There’s more at stake than consumer rights, though. There are lots of modifications that the original supplier would never make possible because they just don’t see any profit in it. If you want to mix paint in a Magimix, that’s fine, but don’t expect the company to provide paint-mixing attachments to help you with your weird bodge.

There are two groups of people who especially rely on this kind of thing: poor people – especially the global poor – and people with disabilities.

These groups of people have all sorts of needs that are unique to their situation that leads them to adapt technology for their own needs – whether that’s Mohammed Osman Ali, a Somali refugee in a Ugandan refugee camp who repurposes Playstation consoles to serve as merchandise in a makeshift arcade, ruggedising the controllers to survive continuous hard use; or carers of people with dementia who cover up or glue shut unneeded and confusing buttons on TV remotes; or Brazilian hackers who localise free and open-source software so that it can be more readily used by the kids who visit the “telecentros” in the favelas of Rio

It’s unlikely that the vendors who produced these goods would not agree to these uses, but if their products are designed with technical countermeasures that can’t be defeated without falling afoul of the law, no one will be able to advertise a service or even post DIY instructions online without facing legal jeopardy.

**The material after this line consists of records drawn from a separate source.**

Bi 2.238 4.506 12.584
Te 2.238 19.517 12.676
Te 2.238 35.498 13.131
Bi 4.476 2.526 13.223
Bi 4.476 17.488 13.297
Bi 4.476 32.627 13.438
Bi 4.476 47.682 13.546
Te 2.238 15.172 13.811
Bi 2.238 30.646 14.076
Bi 2.238 45.7 14.185
Bi 4.476 12.857 14.325
Bi 4.476 27.819 14.399
Te 4.476 42.829 14.492
Te 2.238 10.828 14.947
Bi 2.238 25.839 15.039
Bi 2.238 40.801 15.113
Te 4.476 45.725 7.452
Bi 2.238 43.797 7.933
Bi 4.476 26.238 8.412
Bi 4.476 11.284 8.498
Bi 2.238 9.208 8.592
Te 4.476 41.302 8.603
Bi 2.238 24.211 8.684
Bi 2.238 38.987 9.019
Bi 4.476 6.28 9.284
Bi 2.238 4.282 9.43
Te 4.476 21.041 9.445
Te 4.476 36.929 9.439
Bi 2.238 19.042 9.638
Bi 4.476 1.416 10.131
Bi 2.238 34.245 10.181
Te 4.476 16.553 10.288
Bi 4.476 32.214 10.421
Bi 4.476 47.376 10.368
Bi 2.238 14.348 10.72
Bi 4.476 7.633 15.436
Bi 4.476 22.778 15.525
Te 4.476 38.519 15.471
Bi 2.238 5.612 15.677
Bi 2.238 20.729 15.764
Bi 2.238 36.026 16.18
Te 4.476 18.064 16.347
Bi 4.476 2.748 16.378
Bi 2.238 0.75 16.525
Te 4.476 34.093 16.564
Bi 2.238 16.01 16.825
Bi 2.238 30.912 17.14
Te 4.476 13.719 17.211
Bi 2.238 45.814 17.216
Bi 4.476 43.738 17.312
Bi 4.476 28.894 17.364
Bi 2.238 11.215 17.878
Bi 2.238 25.875 18.102
Te 4.476 9.291 18.36
Bi 4.476 23.856 18.422

A (02-27) slab (48 Bi and 18 Te atoms), relaxed in r2SCAN+D4 with the first 25 atoms held:
66
Lattice="4.4756 0 0 2.2378 45.8478 0 0 0 25.7684" pbc="T T F"
Te 4.476 18.432 10.939
Te 4.476 45.083 11.03
Te 2.238 25.887 11.121
Bi 4.476 7.222 11.319
Bi 4.476 34.357 11.507
Bi 2.238 15.646 11.696
Bi 2.238 42.878 11.904
Bi 4.476 23.982 12.055
Bi 2.238 5.366 12.263
Bi 2.238 32.503 12.452
Bi 4.476 13.791 12.641
Te 4.476 40.974 12.839
Te 2.238 21.777 12.93
Te 4.476 2.58 13.021
Bi 4.476 29.763 13.219
Bi 2.238 11.051 13.407
Bi 2.238 38.188 13.596
Bi 4.476 19.572 13.804
Bi 2.238 0.676 13.955
Bi 2.238 27.908 14.163
Bi 4.476 9.197 14.352
Bi 4.476 36.332 14.541
Te 2.238 17.668 14.739
Te 2.238 44.319 14.83
Te 4.476 25.122 14.921
Te 4.476 0.193 7.337
Te 4.476 26.897 7.539
Bi 2.238 8.544 7.607
Bi 2.238 35.795 7.892
Bi 4.476 43.986 8.147
Bi 4.476 6.615 8.325
Bi 4.475 17.048 8.313
Bi 2.239 25.053 8.272
Bi 4.476 33.843 8.486
Bi 2.237 15.011 8.731
Te 2.239 41.947 9.091
Te 4.476 22.61 9.327
Te 2.237 3.6 9.497
Bi 2.239 30.957 9.644
Bi 4.476 12.198 9.823
Bi 4.476 1.577 9.898
Bi 2.238 20.467 10.03
Bi 4.477 39.399 10.037
Bi 4.476 28.954 10.152
Bi 2.238 10.183 10.257
Bi 2.24 37.371 10.555
Bi 2.238 6.01 15.333
Bi 2.238 33.329 15.59
Bi 4.476 3.939 15.739
Bi 4.475 14.574 15.711
Bi 2.237 23.09 15.834
Bi 4.476 41.93 15.83
Bi 4.476 31.316 16.037
Bi 2.238 12.57 16.212
Te 2.238 39.973 16.306
Te 4.476 20.949 16.525
Bi 2.238 28.512 17.139
Bi 4.476 9.632 17.396
Bi 4.476 36.853 17.544
Bi 2.237 18.505 17.589
Bi 4.476 26.477 17.557
Te 2.236 0.843 17.767
Bi 2.235 44.822 17.786
Bi 2.238 7.668 17.977
Te 4.476 16.68 18.34
Bi 2.238 34.921 18.253

A (02-27) slab (48 Bi and 18 Te atoms), relaxed in r2SCAN+D4 with the first 25 atoms held:
66
Lattice="4.4756 0 0 2.2378 45.8478 0 0 0 25.7684" pbc="T T F"
Te 4.476 18.432 10.939
Te 4.476 45.083 11.03
Te 2.238 25.887 11.121
Bi 4.476 7.222 11.319
Bi 4.476 34.357 11.507
Bi 2.238 15.646 11.696
Bi 2.238 42.878 11.904
Bi 4.476 23.982 12.055
Bi 2.238 5.366 12.263
Bi 2.238 32.503 12.452
Bi 4.476 13.791 12.641
Te 4.476 40.974 12.839
Te 2.238 21.777 12.93
Te 4.476 2.58 13.021
Bi 4.476 29.763 13.219
Bi 2.238 11.051 13.407
Bi 2.238 38.188 13.596
Bi 4.476 19.572 13.804
Bi 2.238 0.676 13.955
Bi 2.238 27.908 14.163
Bi 4.476 9.197 14.352
Bi 4.476 36.332 14.541
Te 2.238 17.668 14.739
Te 2.238 44.319 14.83
Te 4.476 25.122 14.921
Te 4.476 0.209 7.326
Te 4.475 26.867 7.521
Bi 2.238 8.532 7.601
Bi 2.238 35.811 7.895
Bi 4.476 44.008 8.141
Bi 4.475 6.609 8.318
Bi 4.475 17.045 8.31
Bi 2.237 25.036 8.266
Bi 4.476 33.853 8.483
Bi 2.238 15.008 8.731
Te 2.238 41.969 9.08
Te 4.476 22.599 9.326
Te 2.238 3.601 9.5
Bi 2.238 30.964 9.654
Bi 4.476 12.179 9.817
Bi 4.475 1.584 9.902
Bi 2.238 20.464 10.029
Bi 4.476 39.4 10.036
Bi 4.476 28.96 10.156
Bi 2.238 10.171 10.259
Bi 2.238 37.375 10.561
Bi 2.238 6.109 15.317
Bi 2.238 33.34 15.595
Bi 4.476 14.563 15.713
Bi 4.475 4.055 15.752
Bi 2.238 23.095 15.83
Bi 4.476 41.929 15.851
Bi 4.476 31.332 16.047
Bi 2.238 12.565 16.211
Te 2.238 39.978 16.316
Te 4.476 20.959 16.523
Bi 2.238 28.519 17.139
Te 2.239 1.268 17.322
Bi 4.476 9.665 17.401
Bi 4.476 36.865 17.545
Bi 2.238 18.525 17.591
Bi 4.476 26.484 17.562
Bi 2.239 45.231 17.677
Bi 2.238 7.712 18.005
Bi 2.238 34.937 18.258
Te 4.476 16.713 18.359

A (01-15) slab (24 Bi and 9 Te atoms), relaxed in r2SCAN+D4 with the first 13 atoms held:
33
Lattice="4.4756 0 0 2.2378 23.3835 0 0 0 25.3657" pbc="T T F"
Bi 2.238 0.657 10.685
Bi 2.238 10.948 10.955
Te 2.238 21.202 11.214
Bi 4.476 9.022 11.746
Bi 4.476 19.227 11.991
Bi 2.238 6.229 12.287
Te 2.238 16.959 12.683
Bi 4.476 4.305 13.078
Bi 4.476 14.69 13.375
Bi 2.238 1.512 13.62
Te 2.238 12.716 14.152
Bi 2.238 22.969 14.411
Bi 4.476 9.878 14.68
Bi 4.469 12.472 7.513
Te 4.47 22.369 7.616
Bi 2.23 10.436 7.968
Bi 2.233 20.551 8.305
Bi 4.47 7.619 8.822
Bi 2.23 5.665 9.211
Te 4.467 18.077 9.262
Bi 2.233 15.844 9.682
Bi 4.479 2.644 10.166
Te 4.467 13.725 10.153
Bi 2.234 7.89 15.2
Te 4.484 20.192 15.213
Bi 2.243 18.074 15.684
Te 4.484 15.841 16.104
Bi 4.483 4.869 16.154
Bi 2.243 2.916 16.544
Bi 2.242 13.366 17.06
Bi 4.483 0.098 17.398
Te 4.481 11.548 17.749
Bi 4.483 21.445 17.853

A (01-12) slab (24 Bi and 9 Te atoms), relaxed in r2SCAN+D4 with the first 11 atoms held:
33
Lattice="4.4756 0 0 0 22.6215 0 0 0 25.6699" pbc="T T F"
Bi 2.238 15.08 11.081
Bi 0 6.654 11.412
Te 2.238 21.293 11.795
Bi 0 13.311 12.178
Bi 2.238 4.885 12.509
Bi 0 19.17 12.851
Bi 2.238 10.645 13.172
Te 0 2.172 13.498
Te 2.238 17.35 13.943
Bi 0 8.877 14.269
Bi 2.238 0.353 14.589
Bi 0 16.183 7.469
Bi 2.238 7.679 7.612
Te 0 21.894 8.015
Bi 2.238 14.243 8.158
Bi 0 5.813 8.47
Bi 2.238 19.947 8.973
Bi 0 11.496 9.511
Te 2.238 2.871 9.896
Te 0 17.848 9.971
Bi 2.238 9.525 10.124
Bi 0 0.909 10.481
Bi 0 14.371 15.17
Bi 2.238 5.979 15.469
Te 0 20.859 15.661
Bi 2.238 12.418 15.847
Bi 0 3.982 16.075
Bi 2.238 18.412 16.727
Bi 0 9.651 17.252
Te 0 16.625 17.62
Te 2.238 1.505 17.653
Bi 2.238 7.761 18.034
Bi 0 22.369 18.392

A (01-18) slab (24 Bi and 9 Te atoms), relaxed in r2SCAN+D4 with the first 13 atoms held:
33
Lattice="4.4756 0 0 0 24.7364 0 0 0 24.9096" pbc="T T F"
Bi 0 4.07 10.637
Bi 2.238 1.227 10.751
Bi 0 23.94 11.243
Te 2.238 21.054 11.338
Bi 0 18.986 11.809
Te 2.238 16.639 12.151
Bi 0 14.292 12.494
Te 2.238 12.223 12.965
Bi 0 9.337 13.06
Bi 2.238 7.314 13.551
Bi 0 4.471 13.666
Bi 2.238 2.45 14.158
Bi 0 24.344 14.273
Bi 0 3.363 7.566
Bi 2.238 1.324 7.702
Te 0 22.862 8.224
Bi 2.238 20.83 8.293
Te 0 18.406 8.758
Bi 2.238 16.086 9.061
Te 0 14.021 9.349
Bi 2.238 11.236 9.937
Bi 0 9.2 9.994
Bi 2.238 6.142 10.421
Bi 2.238 22.266 14.47
Te 0 19.329 14.91
Bi 2.238 17.249 15.221
Te 0 14.913 15.5
Bi 2.238 12.426 16.045
Te 0 10.454 16.252
Bi 0 5.279 16.735
Bi 2.238 7.295 16.673
Bi 2.238 2.26 17.22
Bi 0 0.22 17.312

A (0 2 -2 13) slab (48 Bi and 18 Te atoms), relaxed in r2SCAN+D4 with the first 28 atoms held:
66
Lattice="4.4756 0 0 2.2378 47.9826 0 0 0 26.8612" pbc="T T F"
Te 4.476 12.185 11.316
Bi 4.476 27.196 11.408
Bi 4.476 42.158 11.482
Bi 2.238 9.314 11.622
Bi 2.238 24.369 11.731
Te 2.238 39.842 11.996
Bi 4.476 7.333 12.261
Bi 4.476 22.387 12.37
Bi 4.476 37.527 12.51
Bi 2.238 4.506 12.584
Te 2.238 19.517 12.676
Te 2.238 35.498 13.131
Bi 4.476 2.526 13.223
Bi 4.476 17.488 13.297
Bi 4.476 32.627 13.438
Bi 4.476 47.682 13.546
Te 2.238 15.172 13.811
Bi 2.238 30.646 14.076
Bi 2.238 45.7 14.185
Bi 4.476 12.857 14.325
Bi 4.476 27.819 14.399
Te 4.476 42.829 14.492
Te 2.238 10.828 14.947
Bi 2.238 25.839 15.039
Bi 2.238 40.801 15.113
Bi 4.476 7.957 15.253
Bi 4.476 23.012 15.362
Te 4.476 38.485 15.627
Te 4.476 45.771 7.511
Bi 2.238 43.877 8.083
Bi 4.476 11.272 8.506
Bi 2.238 9.195 8.595
Te 4.476 41.349 8.598
Bi 2.238 39.035 9
Bi 4.476 6.3 9.242
Te 4.476 21.012 9.259
Bi 2.238 4.313 9.427
Te 4.476 36.98 9.485
Bi 2.238 19.114 9.723
Bi 4.476 1.453 10.108
Bi 2.238 34.265 10.187
Bi 4.476 32.242 10.405
Bi 4.476 47.421 10.374
Te 4.476 16.545 10.458
Bi 2.238 14.317 10.754
Te 2.238 44.282 11.04
Bi 2.238 29.212 11.071
Bi 2.238 5.916 15.59
Bi 2.238 21.001 15.97
Bi 2.238 36.036 16.185
Bi 4.476 2.822 16.355
Bi 2.238 0.818 16.515
Te 4.476 18.143 16.572
Te 4.476 34.083 16.556
Bi 2.238 15.999 16.911
Te 4.476 13.755 17.217
Bi 2.238 30.908 17.163
Bi 2.238 45.824 17.228
Bi 4.476 43.752 17.317
Bi 4.476 28.921 17.445
Bi 2.238 11.23 17.895
Bi 2.238 26.072 18.126
Bi 4.476 24.067 18.322
Te 4.476 9.327 18.375
Bi 2.238 21.221 19.002
Bi 4.476 19.159 19.309

A (0 1 -1 14) slab (64 Bi and 24 Te atoms), relaxed in r2SCAN+D4 with the first 30 atoms held:
88
Lattice="4.4756 0 0 0 57.6968 0 0 0 26.5865" pbc="T T F"
Bi 0 23.999 11.44
Bi 0 52.848 11.44
Bi 2.238 26.081 11.458
Bi 2.238 54.93 11.458
Bi 0 0.018 12.041
Bi 0 28.866 12.041
Bi 2.238 2.098 12.056
Bi 2.238 30.946 12.056
Bi 0 4.883 12.639
Bi 0 33.731 12.639
Bi 2.238 6.965 12.657
Bi 2.238 35.813 12.657
Te 0 9.786 13.269
Bi 2.238 11.907 13.318
Te 0 38.635 13.269
Bi 2.238 40.756 13.318
Te 0 14.267 13.558
Te 0 43.115 13.558
Bi 2.238 16.627 13.799
Te 0 18.748 13.848
Bi 2.238 45.475 13.799
Te 0 47.596 13.848
Bi 2.238 21.569 14.46
Bi 0 23.651 14.477
Bi 2.238 50.417 14.46
Bi 0 52.499 14.477
Bi 2.238 26.436 15.06
Bi 0 28.516 15.076
Bi 2.238 55.284 15.06
Bi 0 57.365 15.076
Te 0 14.784 7.237
Bi 2.238 16.845 7.286
Te 0 19.273 7.531
Te 0 48.198 7.558
Bi 2.238 21.799 7.984
Bi 2.238 50.515 8.024
Te 0 23.793 8.146
Te 0 52.606 8.295
Bi 2.238 26.769 8.481
Bi 2.238 55.569 8.494
Bi 0 28.76 8.876
Bi 0 57.578 8.891
Bi 2.238 2.828 9.066
Bi 2.238 31.679 9.083
Bi 0 4.816 9.39
Bi 0 33.665 9.527
Bi 2.238 7.632 9.672
Bi 2.238 36.547 9.729
Bi 0 9.62 10.125
Te 2.238 12.299 10.081
Bi 0 14.342 10.22
Te 2.238 41.287 10.191
Bi 0 38.562 10.262
Te 2.238 16.778 10.406
Bi 0 43.308 10.373
Bi 0 47.936 10.399
Bi 0 19.067 10.47
Te 2.238 45.625 10.733
Te 2.238 21.201 10.89
Te 2.238 50.03 10.946
Bi 2.238 2.488 15.455
Bi 2.238 31.386 15.584
Bi 0 4.493 15.751
Bi 0 33.423 15.875
Te 2.238 7.279 16.084
Te 2.238 36.228 16.06
Bi 0 9.224 16.341
Te 2.238 11.716 16.367
Te 2.238 40.529 16.462
Bi 0 14.007 16.629
Bi 0 38.268 16.728
Bi 0 42.907 16.689
Te 2.238 16.113 16.827
Bi 0 47.695 16.845
Bi 0 18.892 16.882
Te 2.238 44.944 16.959
Bi 2.238 20.902 17.405
Bi 2.238 49.706 17.399
Bi 0 23.745 17.644
Bi 0 52.586 17.615
Bi 2.238 25.729 18.041
Bi 2.238 54.573 18.035
Bi 0 57.529 18.224
Bi 0 28.637 18.253
Bi 2.238 1.838 18.463
Bi 2.238 30.638 18.554
Bi 2.238 35.888 18.9
Te 0 33.872 19.068

A (0 1 -1 14) slab (96 Bi and 36 Te atoms), relaxed in r2SCAN+D4 with the first 30 atoms held:
132
Lattice="4.4756 0 0 0 57.6968 0 0 0 32.6255" pbc="T T F"
Bi 2.238 21.569 14.46
Bi 0 23.651 14.477
Bi 2.238 50.417 14.46
Bi 0 52.499 14.477
Bi 2.238 26.436 15.06
Bi 0 28.516 15.076
Bi 2.238 55.284 15.06
Bi 0 57.365 15.076
Bi 2.238 2.453 15.659
Bi 0 4.535 15.676
Bi 2.238 31.301 15.659
Bi 0 33.383 15.676
Te 2.238 7.356 16.288
Bi 0 9.477 16.337
Te 2.238 36.204 16.288
Bi 0 38.326 16.337
Te 2.238 11.837 16.578
Te 2.238 40.685 16.578
Bi 0 14.196 16.818
Bi 0 43.045 16.818
Te 2.238 16.317 16.867
Te 2.238 45.166 16.867
Bi 0 19.139 17.479
Bi 2.238 21.221 17.497
Bi 0 47.987 17.479
Bi 2.238 50.069 17.497
Bi 0 24.006 18.08
Bi 2.238 26.086 18.095
Bi 0 52.854 18.08
Bi 2.238 54.934 18.095
Te 0 14.891 7.338
Bi 2.238 16.965 7.407
Te 0 19.365 7.654
Te 0 48.276 7.736
Bi 2.238 21.844 8.002
Te 0 23.843 8.029
Bi 2.238 50.547 8.064
Te 0 52.694 8.2
Bi 2.238 26.735 8.63
Bi 2.238 55.573 8.614
Bi 0 28.763 8.745
Bi 0 57.611 8.771
Bi 2.238 31.673 9.113
Bi 2.238 2.782 9.161
Bi 0 4.796 9.428
Bi 0 33.692 9.409
Bi 2.238 7.672 9.705
Bi 2.238 36.577 9.705
Bi 0 9.713 9.992
Bi 0 38.603 9.993
Te 2.238 12.458 10.221
Te 2.238 41.397 10.26
Bi 0 14.518 10.365
Bi 0 43.432 10.392
Te 2.238 16.899 10.478
Bi 0 48.056 10.622
Bi 0 19.226 10.668
Te 2.238 45.765 10.656
Te 2.238 21.348 10.958
Te 2.238 50.187 11.015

Both states and industries have long recognised the value of standardisation, whether that’s mains-plugs or wall-studs. No engineering firm would ever be allowed to use secretive, proprietary systems to calculate the load-stresses on your home and prohibit you from knocking out a wall without using their special RSJs.

But when it comes to commercial firms, there is an unresolvable tension between openness and closedness.

Unfortunately, lawmakers and regulators are often swayed by companies who convince them into making rules that sabotage adversarial compatibility. There’s no excuse for it, really. Without the right to change your stuff in ways that the company that made it doesn’t like, you are forever a prisoner to that company’s whims and priorities.

Or, as the Maker Manifesto has it: “If you can’t open it, you don’t own it.”